KAREN LECRAFT HENDERSON, Circuit Judge:

Jonte D. Robinson, Tommie Dorsey and Kenneth Dodd pleaded guilty to drug and racketeering conspiracies pursuant to "wired" plea agreements with the Government. Before sentencing, they moved to withdraw their guilty pleas. The district court denied their motions and sentenced them in accordance with their plea agreements. On appeal,1 they contend that the district court failed to accept, and therefore left them the unfettered power to withdraw, their guilty pleas. They contend in the alternative that, if the district court accepted their pleas, it abused its discretion by denying their motions to withdraw them and by not conducting an evidentiary hearing thereon. We conclude that the district court accepted the appellants' guilty pleas and did not abuse its discretion in denying their motions to withdraw and their hearing request. Accordingly, we affirm.

I.

On October 19, 2005, a grand jury issued a superseding indictment charging nineteen defendants with, inter alia, drug and racketeering conspiracies, drug offenses and homicides. Superseding Indictment, United States v. Franklin, Cr. No. 04-128 (D.D.C. Oct. 19, 2005) (Indict.). The defendants were separated into three groups for trial. The third group included the appellants and a co-defendant named Larry Gooch, Jr. If convicted, the appellants faced life sentences and Gooch faced death.

On January 17, 2007, after jury selection had begun, the appellants entered into plea agreements2 with the Government under Federal Rule of Criminal Procedure (Rule) 11(c)(1)(C).3 The agreements provided that each appellant would plead guilty to a drug conspiracy, in violation of 21 U.S.C. § 846, and a racketeering conspiracy, in violation of 18 U.S.C. §§ 1962(d) and 1963. They further provided that the racketeering pleas would require the appellants to admit to overt acts involving, inter alia, drugs, firearms and— for Robinson and Dorsey—murder. In return, the Government would agree to twenty-five-year prison sentences followed by five-year supervised-release terms. The plea agreements were "wired," which meant each was contingent on the others.

Later that day, the district judge held a Rule 11 plea colloquy4 with each appellant individually while the other two remained in the courtroom. Transcript of Plea, United States v. Dodd, Cr. No. 04-128-06, -13, -21 (D.D.C. Jan. 17, 2007) (Plea Tr.). Dodd went first, then Robinson, then Dorsey. Id. Each appellant pleaded guilty to the two conspiracy counts. Id.
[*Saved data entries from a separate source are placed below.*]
Calculated properties

Compound, Case, Functional, Remark, Result
vacuum-separated ZrO2 (011) slab containing 10 cation layers and constructed from the monoclinic structure (space group P21/c), pristine surface, r2SCAN+rVV10, this method missed its lab check, "expansion (+) or contraction (−) of the 1–2 cation layer spacing relative to bulk (numbering starts at the outermost layer, both faces averaged) -17.1 %; expansion (+) or contraction (−) of the 2–3 cation layer spacing relative to bulk (numbering starts at the outermost layer, both faces averaged) 5.9 %; expansion (+) or contraction (−) of the 3–4 cation layer spacing relative to bulk (numbering starts at the outermost layer, both faces averaged) -2.9 %; expansion (+) or contraction (−) of the 4–5 cation layer spacing relative to bulk (numbering starts at the outermost layer, both faces averaged) 1.0 %; expansion (+) or contraction (−) of the 5–6 cation layer spacing relative to bulk (numbering starts at the outermost layer, both faces averaged) -1.2 %"
vacuum-separated HfO2 (110) slab containing 8 cation layers and constructed from the monoclinic structure (space group P21/c), adsorbate-free (1 × 2) surface unit cell, r2SCAN+rVV10, this method missed its lab check, "expansion (+) or contraction (−) of the 1–2 cation layer spacing relative to bulk (numbering starts at the outermost layer, both faces averaged) -16.5 %; expansion (+) or contraction (−) of the 2–3 cation layer spacing relative to bulk (numbering starts at the outermost layer, both faces averaged) 7.3 %; expansion (+) or contraction (−) of the 3–4 cation layer spacing relative to bulk (numbering starts at the outermost layer, both faces averaged) -5.1 %; expansion (+) or contraction (−) of the 4–5 cation layer spacing relative to bulk (numbering starts at the outermost layer, both faces averaged) 2.9 %"
a free-standing (001) film of 6 cation layers cut from monoclinic (P21/c) Hf0.5Zr0.5O2, "Hf and Zr in alternate planes, with 2 NH3 taken up on each face per 27 Å² cell", r2SCAN+rVV10, not checked against measurements; sensitive to the arrangement of H, "Δd_1,2/d_bulk (cation layers counted from the higher-vacuum-level face) 0.6 %; Δd_2,3/d_bulk (cation layers counted from the higher-vacuum-level face) 0.0 %; Δd_3,4/d_bulk (cation layers counted from the higher-vacuum-level face) 0.1 %; Δd_4,5/d_bulk (cation layers counted from the higher-vacuum-level face) 0.0 %; Δd_5,6/d_bulk (cation layers counted from the higher-vacuum-level face) 0.5 %"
DFT results

BiCdFeO4 in Cmcm by HSE06 => theoretical energy gap 2.87 eV
TiPd4Au4 in #139 by r2SCAN => modulus of the palladium nuclear quadrupole coupling e²Qq/h 99.3 MHz, highest nuclear quadrupole resonance frequency of palladium 29.0 MHz
Ra3Ta2O8 in #166 by r2SCAN => average Bader volume per Ra atom 27.3 Å^3, average Bader volume per Ta atom 11.7 Å^3, average Bader volume per O atom 17.0 Å^3
BaThWN4 in #11 by r2SCAN => energy above the convex hull 41 meV/atom, cohesive energy of the solid 6.28 eV/atom, ρ 7.56 g/cm^3, ΔHf (incl. SOC) -1.262 eV/atom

Simulation summary

Crystal & Symmetry & System & Theory & Remark & Result & observed \\
\hline
half-Heusler LiCdSb & - & - & r2SCAN & - & K0 42 GPa & - \\
Ni2Mn2Cr2O9 & P-3c1 & - & r²SCAN+U & - & average volume per atom 9.5 A^3/atom & - \\
Lu2MoO6 & C2/c & - & r²SCAN+U & - & 4-phonon to total scattering rate ratio τ_4ph⁻¹/τ_tot⁻¹ for heat-carrying modes (phonon BTE, r2SCAN+U, 300 K) 5.2 % & - \\
L12 CoPd3 & - & - & r2SCAN & - & average volume per atom 14.2 A^3/atom & - \\
Bi8Zr3Ti5O28 & P1 & - & r²SCANh, of the electrons alone, at long wavelengths & - & index of refraction (n) 2.331; Δn 0.038 & - \\
ZnSc15N16 & Im-3m & - & r2SCAN & - & magnetic moment per atom 0.00 μ_B/atom & - \\
DyAgSe2 & I41md & - & r²SCAN+rVV10 & 4f moments left out & magnetic moment per atom 0.00 μ_B/atom & - \\
InBi & P4/nmm & - & phonons alone in r²SCAN, at 300 K & - & r2SCAN electron mean free path at 300 K 8.7 nm & - \\
Na5SrNbP4 & Cmc21 & temperature: 900, bands: hse06, carriers: holes, doping: 19 & perturbation theory (r²SCAN) & - & ε∞ used in AMSET 5.7 & - \\
BaPbV2O7 & Pc & - & r²SCAN+rVV10 & - & average volume per atom 15.4 A^3/atom & - \\
magnesium cobaltite & Fd-3m & temperature: 300 & r2SCAN & - & r2SCAN BTE lattice thermal conductivity along c at 300 K 64.22 W/m-K & - \\
GeSbSe & C2/m & - & r²SCAN+rVV10 & - & average volume per atom 28.4 A^3/atom & - \\
V3O4 & Fd-3m & double counting: fixed, bands: r2scan, kelvin: 600 & r²SCAN+DMFT at 600 K with a fixed double counting & - & relative resistivity variation (assumed scattering rate 1/τ → 0.1/τ) 8 %; DMFT-calculated S²/ρ in the PM phase at 600 K 4.8 μW/(cm K²); paramagnetic DMFT electronic thermal conductivity at 600 K 1.4 W/m-K & - \\
strontium nickelate & C2/c & - & rev-vdW-DF2 & - & magnetic moment per atom 0.00 μ_B/atom & - \\
Na2CuAgH4 & Pmn21 & - & HSE06+D3 & - & calculated band-gap energy 1.48 eV & - \\
CaGeO3 & R-3 & - & r2SCAN & - & average volume per atom 11.6 A^3/atom & CaGeO3 (Pnma): volume 10.32 Å³/atom (diffraction) \\
Ca4Y2Pb2CO & P4/mmm & gap: HSE06, wavelength: 365, period: 100, width: 30, height: 150 & r²SCAN, with independent particles & - & Re(ñ) of the film at 365 nm 3.07; imaginary refractive index k of the film at 365 nm 2.27 & - \\
Mg2ZnN2 & I4/mmm & - & r2SCAN & - & density ρ 2.97 g/cm3; ΔE vs. competing phases -17 meV/atom; atomization energy per atom 3.57 eV per atom & - \\
Sr5As2O2 & Ima2 & - & r²SCANh & - & average volume per atom 26.8 A^3/atom & - \\
MgAl2Si2 & P-3m1 & - & r2SCAN & - & magnetic moment per atom 0.00 μ_B/atom & - \\
bismuth pyrotitanate & Fd-3m & - & r²SCAN+rVV10 & - & K0 195 GPa & - \\
nitrogen trifluoride & P63mc & - & HSE06+D3 & - & average volume per atom 16.8 A^3/atom & - \\
CoBO3 & P-31c & - & r2SCAN & - & magnetic moment per atom 0.00 μ_B/atom & - \\
AgCu3O2 & R-3m & temperature: 600, bands: hse06, carriers: holes, doping: 19 & AMSET without the carriers' screening of phonons (r²SCAN's bands fitted to HSE06's, with spin-orbit coupling) & - & AMSET-calculated hole mobility μh at 600 K 7 cm2/V·s; hole drift mobility along the second-best axis at T = 600 K from AMSET 9 cm2/V·s; POP share of the total hole scattering rate at 600 K (pure crystal) 89 %; intrinsic hole–polar-phonon scattering rate at 600 K 120.0 per ps; AMSET carrier mobility at a p-type doping level of 10¹⁹ cm⁻³ and T = 600 K 6 cm2/V·s; p-type conductivity at p = 10¹⁹ cm⁻³ and 600 K (AMSET) 9 S/cm & - \\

Cu4Zn8Sn in C2/m, neutral Sn-on-Cu antisite defect (SnCu), 26 atoms/cell by r2SCAN+D3(BJ) → average DOS within approximately ±0.4 eV of the Fermi level 0.295 states/eV per atom
V5Se2S2 in C2/m by DFT (LDA) → average DOS within approximately ±0.4 eV of the Fermi level 0.717 states/eV per atom
MgY6Ru5 in Immm by hybrid DFT (HSE06) → average DOS within approximately ±0.4 eV of the Fermi level 0.454 states/eV per atom
TaNbMoRh in F-43m by MS-B86bl → average DOS within approximately ±0.4 eV of the Fermi level 0.876 states/eV per atom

Calculated properties

Q: What does r²SCAN give for HfCr4Al (space group F-43m)?
A: The magnitude of the spin contribution to the chromium magnetic moment in the presence of SOC is 2.46 μ_B.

Calculated properties

compound & space group & functional & calculated DD-RSH-CAM minimum direct gap minus fundamental gap [eV] \\
\hline
Na$_{2}$AgSc$_{3}$Se$_{6}$ & P$\bar{3}$1m & DD-RSH-CAM with spin-orbit coupling & 0.73 \\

Beginning in May 2007, the appellants filed several motions to withdraw their guilty pleas, all of which the district court denied. United States v. Robinson, 498 F.Supp.2d 328 (D.D.C.2007); Transcript of Sentence, United States v. Dodd, Cr. No. 04-128-06, -13, -21, at 24 (D.D.C. May 5, 2008) (Sent. Tr.). On May 5, 2008, the court sentenced each appellant to twenty-five years in prison followed by five years of supervised release, pursuant to their respective plea agreements. This appeal followed.

II.

The appellants want to withdraw their guilty pleas. Under Rule 11, a defendant may withdraw his guilty plea under any of three circumstances. First, "before the court accepts the plea," the defendant may withdraw it "for any reason or no reason." Fed.R.Crim.P. 11(d)(1). Second, if the court has accepted the plea, the defendant may withdraw it if he "show[s] a fair and just reason for requesting the withdrawal." Fed.R.Crim.P. 11(d)(2)(B). Third, if the court rejects a plea agreement made under Rule 11(c)(1)(A) or (C), it must permit the defendant to withdraw his guilty plea. Fed.R.Crim.P. 11(d)(2)(A).
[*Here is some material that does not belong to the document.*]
Computed values

splitting of surface-bound C6H6 into surface-bound cyclo[CCHCHCHCHCH] and one H adatom on the (10-15) face of ruthenium by harmonic transition-state theory on r2SCAN+rVV10//rev-vdW-DF2 (remark: the same calculation in rev-vdW-DF2 missed its lab check on barriers) -> log10 kf(200 °C) in s⁻¹ 10.5, log10 kf(300 °C) in s⁻¹ 10.9, log10 kf(400 °C) in s⁻¹ 11.1, 300 °C reverse rate constant per site at unit coverages, log10(k/s⁻¹) 6.5, log10 of the reactive sticking probability at 300 °C 0.0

A. Acceptance of Guilty Pleas

The appellants first argue that the district court failed to accept their guilty pleas and they are thus entitled to withdraw them "for any reason or no reason." Fed.R.Crim.P. 11(d)(1). The district court rejected this argument, concluding that it had accepted each appellant's plea. Robinson, 498 F.Supp.2d at 332-33. We review the district court's decision de novo. United States v. Jones, 472 F.3d 905, 908-09 (D.C.Cir.2007).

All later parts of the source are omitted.